Sunil Gavaskar, whose exploits in the West Indies earned him legendary status, has bemoaned the slowing down of pitches, both in the islands and in other parts of the cricketing world. Gavaskar, a guest speaker for the Sonny Ramadhin Lecture Series at the University of the West Indies, reckoned that it was critical that the game didn't slow down any further, especially with Test cricket's survival under threat in several countries where the one-day game clearly has primacy.
"One of the bigger challenges the game of cricket faces today is one of the slowing down that has taken place in all the action," said Gavaskar. "The over rates are slow...the pitches, and I think this is probably a bigger challenge than the over rates, because the pitches are very important."

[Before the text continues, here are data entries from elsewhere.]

Computed values

Within HSE, a (11-20)-oriented surface of Pb4CdS3Se2 (R3m) (thickness t = 6.2 Å) (remark: doubtful: the cell's symmetry or starting geometry may have kept it from a lower structure) is found to have a computed band gap of 1.20 eV.
Within WC, the (010) surface of Sc5SnTe5 (C2/m) (8.7 Å film) is found to have a computed band gap of 0.00 eV.
A (11-20)-oriented surface of PtCu6 (R-3) (thickness t = 10.2 Å) was studied in HSEsol, where its density of states within about 0.2 eV of the Fermi level equals 0.258 states/eV per atom.
B8 aluminum phosphide was studied in r²SCAN, where its lattice constant a equals 3.589 Å, its lattice constant c equals 5.711 Å, its density equals 3.021 g/cm³, its mean distance to the nearest neighbour equals 2.516 Å and its mean distance from Al to its 6 nearest neighbours equals 2.516 Å. As measured, AlP (zincblende, F-43m) has a density of 2.424 g/cm³ (calculated from crystal structure).
A (110)-oriented surface of Ta4Ir5Zn (P4/mmm) (thickness t = 8.1 Å) was studied in r²SCAN, where its work function equals 4.59 eV.
Within HSEsol, a (001)-oriented surface of Mg3PdZn (C2/m) (thickness t = 11.3 Å) is found to have a density of states within about 0.2 eV of the Fermi level of 0.381 states/eV per atom.
A sheet of ZrS2I2 (C2/m) (2 layers) was studied in r2SCAN+D3(BJ)-ATM, where its ionization potential equals 6.28 eV.
lithium orthoniobate (Li3NbO4) (Pmn2_1) was studied in SevenNet-l3i5 (machine-learned potential), where its shear modulus (Hill average) equals 27.62 GPa, its Young's modulus (Hill average) equals 71.48 GPa, its Poisson's ratio (Hill average) equals 0.294, its longitudinal speed of sound in a polycrystal equals 5.491 km/s, its transverse speed of sound in a polycrystal equals 2.967 km/s and its elastic Debye temperature equals 433.6 K.
A (110)-oriented surface of PdAuIn2 (Fm-3m) (thickness t = 11.7 Å) was studied in TM, where its work function equals 4.38 eV.
Within r2SCAN+rVV10, Nb5CrMn4 (P4/mmm) is found to have a density of states within about 0.2 eV of the Fermi level of 0.413 states/eV per atom, a spin polarisation near the Fermi level of -31.84 % and a largest spin moment on one atom of 1.086 μB.
Within rev-vdW-DF2, the (100) surface of Pd8SnAs2 (P-1) (8.9 Å film) is found to have a computed band gap of 0.00 eV.
Mo10B4AsP (I422) was studied in r²SCAN, where its bulk modulus equals 281 GPa.
Within r²SCAN, the point defect Ta_Sc in Sc4IrZn3 (P4/mmm) (1 in every 16 substituted) is found to have a density of states within about 0.4 eV of the Fermi level of 0.552 states/eV per atom.
Within AM05, Sc9ZrIn2 (P4/mmm) is found to have a density of states within about 0.4 eV of the Fermi level of 1.386 states/eV per atom.
Within HISS, the (100) surface of Nb4VGa3 (I4/mcm) (10.1 Å film) is found to have a work function of 4.25 eV.
The point defect Ta_Zr (site 1 of 2) in ZrCo3B2 (R-3m) (1 in every 6 substituted) was studied in r2SCAN+SOC, where its substitution energy equals 0.50 eV.
Within LAK, Ti5Si3 (P63/mcm) is found to have a density of states within about 0.4 eV of the Fermi level of 0.628 states/eV per atom.
Within PET-OMat-S (machine-learned potential), Nb7Ru (I4/mmm) is found to have a lowest optical phonon at the zone centre (negative if imaginary) of 120.5 cm⁻¹.
A neutral Fe vacancy in FePt6Cu (Fm-3m) (32-atom cell, from the pure elements) was studied in TM (remark: not the ground state; doubtful: it includes the strain energy of another functional's geometry), where its formation energy equals 1.96 eV.
Within PBEsol0, a neutral O interstitial in Rb2Mn3S4 (Ibam) (36-atom cell) (remark: not the ground state; doubtful) is found to have a computed widest gap near the Fermi level of 2.243 eV.
The point defect Ca_i[0] in Ca6Mg2N (Fm-3m) (36-site supercell, all Δμ = 0 relative to the elemental phases) was studied in LDA (remark: doubtful: it includes the strain energy of another functional's geometry), where its formation energy equals 2.07 eV.
A (010)-oriented surface of Ba4Bi2S (C2/m) (thickness t = 9.6 Å) was studied in HISS+SOC, where its computed smallest direct gap equals 0.316 eV.
Within r²SCAN, a (11-20)-oriented surface of Hg2ZnSe3 (P3m1) (thickness t = 4.2 Å) is found to have a surface energy of 0.18 J/m2.
Within HSE, Sc4O (Pm-3m) is found to have a density of states within about 0.4 eV of the Fermi level of 1.166 states/eV per atom.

{"compound": "SnSi", "space_group": "F-43m", "system": "-4.5% biaxial strain in the (111) plane, other dimensions held", "method": "DFT-PBEsol", "remark": "without LO-TO splitting", "highest zone-center phonon frequency [cm⁻¹]": 376}
{"compound": "LiFeS2", "space_group": "C2/m", "method": "DFT-PBE", "net magnetic moment [μB per atom]": 0.0}
{"compound": "Ga3PAs2", "space_group": "No. 156", "system": "-1.5% biaxial strain in the (0001) plane", "method": "DFT-PBE", "remark": "without LO-TO splitting", "highest zone-center phonon frequency [cm⁻¹]": 346}
{"compound": "PbSb2O6-type SrSb2O6", "space_group": "P-31m", "system": "-2.4% biaxial strain in the (0001) plane", "method": "RPBE+D3", "calculated smallest direct gap [eV]": 3.559}
{"compound": "ordered Sr2Hg0.5Cd0.5Ge", "space_group": "No. 166", "system": "-2% biaxial strain in the (11-20) plane", "method": "SevenNet-l3i5 (machine-learned potential)", "energy relative to the unstrained cell [meV/atom]": 4.297, "mean in-plane stress, positive in tension [GPa]": -1.203}
{"compound": "Al5NiPt4", "space_group": "No. 156", "method": "DFT-PBE", "volume [Å³ per atom]": 17}
{"compound": "SnHfSi2O8", "space_group": "No. 143", "method": "DFT-PBE", "density [g/cm³]": 3.281, "mean distance to the nearest neighbour [Å]": 1.755, "lattice constant a [Å]": 5.362, "lattice constant c [Å]": 9.784, "mean distance from the Hf site to its 4 nearest neighbours [Å]": 1.943}
{"compound": "AlIn4N3P2", "space_group": "No. 160", "method": "revPBE", "formation energy [eV per atom]": 0.0}
{"compound": "ordered Hf0.5Zr0.5S2", "system": "two-dimensional crystal, +1.5% biaxial strain in its plane", "method": "MS2", "electron affinity [eV]": 5.1}
{"compound": "Pb3HfZrTiO9", "space_group": "P3m1", "system": "+1% biaxial strain in the (0001) plane", "method": "DFT (r2SCAN)", "remark": "doubtful", "mean electron effective mass [electron masses]": 1.71}
{"compound": "NaCl-type TlI", "system": "+1% biaxial strain in the (001) plane", "measured": "unstrained TlI (Cmcm): electronic permittivity 7.7 (square of refractive index, labelled sodium D line)", "method": "DFT (LDA)", "mean electronic relative permittivity": 5.705}
{"compound": "VMgPCl", "space_group": "No. 123", "system": "-1.5% biaxial strain in the (001) plane", "method": "DFT-PBE", "strain normal to the (001) plane [%]": 0.387}
{"compound": "MoSeTe", "system": "two-dimensional crystal", "method": "PET-OMAD-S (machine-learned potential)", "remark": "without LO-TO splitting", "highest zone-center phonon frequency [cm⁻¹]": 324}
{"compound": "TiSiC2", "space_group": "P3m1", "method": "DFT-PBEsol", "elastic constant C33 [GPa]": 361.0, "elastic constant C44 [GPa]": 45.64, "Poisson's ratio (Hill average)": 0.315, "longitudinal speed of sound in a polycrystal [km/s]": 9.130, "transverse speed of sound in a polycrystal [km/s]": 4.742, "elastic Debye temperature [K]": 698.7}
{"compound": "SrPbSn2O6", "space_group": "Pmm2", "method": "MACE-MPA-0 (machine-learned potential)", "volume [Å³ per atom]": 14}
{"compound": "GaAlBAs3", "space_group": "C2221", "method": "MACE-MPA-0 (machine-learned potential)", "lowest optical phonon at the zone centre (negative if imaginary) [cm⁻¹]": 79.76}
{"compound": "KO4I", "space_group": "F-43m", "method": "PBE+D3", "remark": "doubtful", "hole mass (harmonic mean over directions) [m_e]": 2.597}
{"compound": "ordered PbSi2As1.5P1.5", "system": "two-dimensional crystal", "method": "DFT-PBE", "mean distance to the nearest neighbour [Å]": 2.390, "height between the outermost atoms [Å]": 5.093, "lattice constant a [Å]": 3.769, "lattice constant b [Å]": 22.63, "mean distance from the Pb site to its 4 nearest neighbours [Å]": 2.658}
{"compound": "WSSe", "space_group": "No. 187", "system": "-1% biaxial strain in the (0001) plane", "method": "DFT (r2SCAN)", "hole mass (harmonic mean over directions) [m_e]": 0.720}
{"compound": "PtSn3S6Se2", "space_group": "No. 8", "method": "r2SCAN+D3(BJ)", "shortest distance from Sn to its first shell of neighbours [Å]": 2.551, "longest distance from Sn to its first shell of neighbours [Å]": 2.679}
{"compound": "Ga8Ca3", "space_group": "No. 71", "system": "-1% biaxial strain in the (001) plane", "method": "PET-OMat-S (machine-learned potential)", "volume [Å³ per atom]": 22}
{"compound": "orthorhombic Ag2SO4", "system": "-3% biaxial strain in the (100) plane, other dimensions held", "method": "PET-OMAD-S+D3(BJ) (machine-learned potential)", "energy relative to the unstrained cell [meV/atom]": 15.52, "mean in-plane stress, positive in tension [GPa]": -6.993}
{"compound": "Zn2HfSnO6", "space_group": "R3", "system": "-1% uniaxial strain along [0001]", "method": "HSE06@PBE", "calculated smallest direct gap [eV]": 4.311}
{"compound": "AlScYN3", "space_group": "No. 47", "method": "PET-MAD-S 1.6+D3(BJ) (machine-learned potential)", "formation energy [eV per atom]": -1.8}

Simulation summary

the surface dissociation step NH₂* + * → NH* + H* on N/Ti-terminated TiN(100) was studied in rev-vdW-DF2 (remark: not checked against measurements), where its energy change of the surface reaction, each species adsorbed on its own equals 1.20 eV.

Within r2SCAN meta-GGA, an O atom (bonded to 4 Zn; 2.81 Å from the defect) at an O vacancy holding two H (charge +2; as one H on metal and a hydroxyl; the missing O was bonded to 4 Zn; nearest metals Zn at 2.1 Å, Zn at 2.2 Å, Zn at 2.3 Å, Zn at 2.8 Å and Zn at 3.7 Å) in a-Ga-Zn-O (cation ratio Ga:Zn = 1:5) (remark: not checked against measurements; a learned potential made the glass; without the cell's charged background, about 0.2 eV higher per unit of positive charge; with the core hole its sign may differ) is found to have an O 1s XPS binding energy shift (initial-state approximation) referenced to the mean of all O sites in the defect-free film of 0.79 eV and an O 1s binding energy shift in the initial-state approximation, relative to the same atom without the defect of 0.62 eV.

Within transition-state theory on ωB97M-V//r²SCAN+rVV10, (dimethylamino)trimethylsilane adsorbed on hydroxylated monoclinic ZrO₂ (1̄11) surface with a bridging OH density of 4.5 nm⁻² (1.33 nm² cell) (remark: not checked against measurements; includes a rearrangement of the surface) is found to have an Arrhenius desorption activation energy of the intact molecule at 250 °C of 1.09 eV, a lg(k_des/s⁻¹), molecular desorption, T = 150 °C of 6.0, a lg(k_des/s⁻¹), molecular desorption, T = 250 °C of 8.5, a lg(k_des/s⁻¹), molecular desorption, T = 350 °C of 10.2 and a lg(k_des/s⁻¹), molecular desorption, T = 450 °C of 11.4.

the elementary step (CH₃)₂NNH₂* + * → CH₃N(CH₂)NH₂* + H* on Mo(110) was studied in rev-vdW-DF2 (remark: this method missed its lab check), where its energy barrier for the surface reaction from the adsorbed initial state equals 0.50 eV and its E_TS relative to the gas-phase reactant equals -1.28 eV.

Within r²SCAN+rVV10, SiH₄ adsorbed on the bare (0001) facet of Ti (coverage 0.84 per nm², reacted: split into SiH (on Ti) and 3 × H (on Ti), 3 Si-H bonds opened) (remark: the slab's magnetism is unchecked; the slab's magnetism is probably much exaggerated) is found to have a d_min(Si_ads-Ti_surf) of 2.53 Å and a d_min(H_ads-Ti_surf) of 1.96 Å.

Copper at the zinc position paired with fluorine at the oxygen position in wurtzite ZnO (charge +1, Cs symmetry, local vibrational mode: the highest of 2, in a phonon gap) was studied in r2SCAN meta-GGA, where its fraction of the mode's kinetic energy localized on the defect's F atom equals 0.84, its fraction of the mode's kinetic energy on a Zn atom 2.09 Å from the defect's F atom (larger fraction of 2 such atoms) equals 0.05, its mode KE fraction on one Zn at 2.09 Å from defect F (lower of 2 values) equals 0.05 and its polar angle θ of the displacement relative to c (defect F) equals 88 °.

The reaction O-Ru(C5H5)(CO)2* + H2O → O-Ru(OH)(CO)2* + CpH (co-reactant's ligand exchange; following O-H* + RuCpEt(CO)2 → O-Ru(C5H5)(CO)2* + C2H6; the grafted Ru is bonded to one O of the surface) on α-cristobalite SiO2(101) with 4.9 single silanols per nm² (1.63 nm² cell) was studied in transition-state theory on HSE06-D3(BJ)//r²SCAN+rVV10 (remark: r2SCAN+rVV10 missed its lab check on barriers; the products lie above the transition state), where its log10(rate/s⁻¹) per free site from the gas at 1 Torr, 100 °C equals -14.5, its log10(rate/s⁻¹) per free site from the gas at 1 Torr, 200 °C equals -11.0, its log10(rate/s⁻¹) per free site from the gas at 1 Torr, 300 °C equals -8.7, its log10(rate/s⁻¹) per free site from the gas at 1 Torr, 400 °C equals -7.1, its common logarithm of the rate constant in s⁻¹ for the adsorbed reactant to cross the barrier at 100 °C equals -11.2 and its common logarithm of the rate constant in s⁻¹ for the adsorbed reactant to cross the barrier at 200 °C equals -6.1.

the gas-phase ion-pair formation e⁻ + GaMe(NH2)2 → GaMe(NH2)⁺ + NH2⁻ + e⁻ was studied in B2GP-PLYP-D3(BJ)//ωB97X-D3(BJ) (remark: not checked against measurements), where its thermodynamic threshold (T = 0 K) equals 9.46 eV.

Within rev-vdW-DF2, Ni(CH3N(CH3)CH2C(CH3)O)(dmap) adsorbed on Ni-terminated δ-Ni2Si(100) (axes b < a < c) (dmap: 1-dimethylamino-2-propoxide) is found to have a net QTAIM charge on the adsorbate of -0.73 e, a Δφ on adsorption at 1.57 nm² per adsorbate of -1.44 eV and an upper end of the adsorbate's harmonic vibrational spectrum of 3084 cm^-1.

CuZr₂S₄ (space group Fd3̄m) (r2SCAN structure) was studied in HSE06 + Boltzmann transport with a constant relaxation time (remark: the same calculation in r2SCAN missed its lab check on Hall coefficients for a constant mean free path), where its normal Hall coefficient at 295 K (low field, negative for n-type conduction) equals -6.37 ×10⁻¹⁰ m³/C.

Within r²SCAN + T-matrix and Boltzmann transport, Hf on Ga's site in α-Ga2O3 (space group R-3c) (charge +1, no free-carrier scattering, 1e20 defects/cm³) (remark: this method missed its lab check on dopants that give free carriers; the defect's scattering is probably a little low) is found to have an average defect scattering rate of 1.5 THz phonons from the force-constant difference alone of 0.31 ns⁻¹, an average defect scattering rate of 2 THz phonons from the force-constant difference alone of 1.1 ns⁻¹, an average defect scattering rate of 3 THz phonons from the force-constant difference alone of 9.7 ns⁻¹, an average defect scattering rate of 4 THz phonons from the force-constant difference alone of 45 ns⁻¹, an average defect scattering rate of 6 THz phonons from the force-constant difference alone of 24 ns⁻¹ and an average defect scattering rate of 8 THz phonons from the force-constant difference alone of 74 ns⁻¹.

Within r²SCAN+rVV10, the reaction PH2* → PH* + H* (decomposition of an adsorbed fragment; the group's H moves to a surface Si atom that is two bonds from its site, and its P atom bonds to a surface Si atom that is two bonds from its site) at the two atoms of one dimer (Si-PH2 and Si-H) on otherwise clean Si(001)-(2×1) surface (2.36 nm² cell) (remark: this method missed its lab check on barriers; a bare dimer is flat rather than buckled in some state; a spin crossing wasn't calculated; its electronic state is in doubt) is found to have an E_a,rev of 1.34 eV.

His comments were especially pertinent given that they were made in Antigua, a venue that has traditionally made a mockery of the balance between bat and ball. In their last two Tests at St. John's, West Indies piled up totals of 751 and 747, with Brian Lara scoring 400 and Chris Gayle a triple-century. However, the last Test to be played at the Antigua Recreation Ground promised to be a welcome change from the norm, with India having struggled to 235 for 9 on the opening day.
Having himself played in an era when the drawn Test was the norm rather than an aberration, Gavaskar was of the view that stalemates do little good for the game. Instead of slating one-day cricket, he insisted that it had encouraged batsmen to play more shots and reduce the chances of dour days when teams dawdled along.
Currently chairman of the ICC's Cricket Committee, Gavaskar also supported the increased use of technology for adjudication of close decisions, saying: "If it is available and accurate, I think it is in the best interest of the sport because it is important to get the correct decision." He also remains a proponent of the abolition of leg-byes and overthrows off direct hits, suggesting that runs should only be scored off the bat.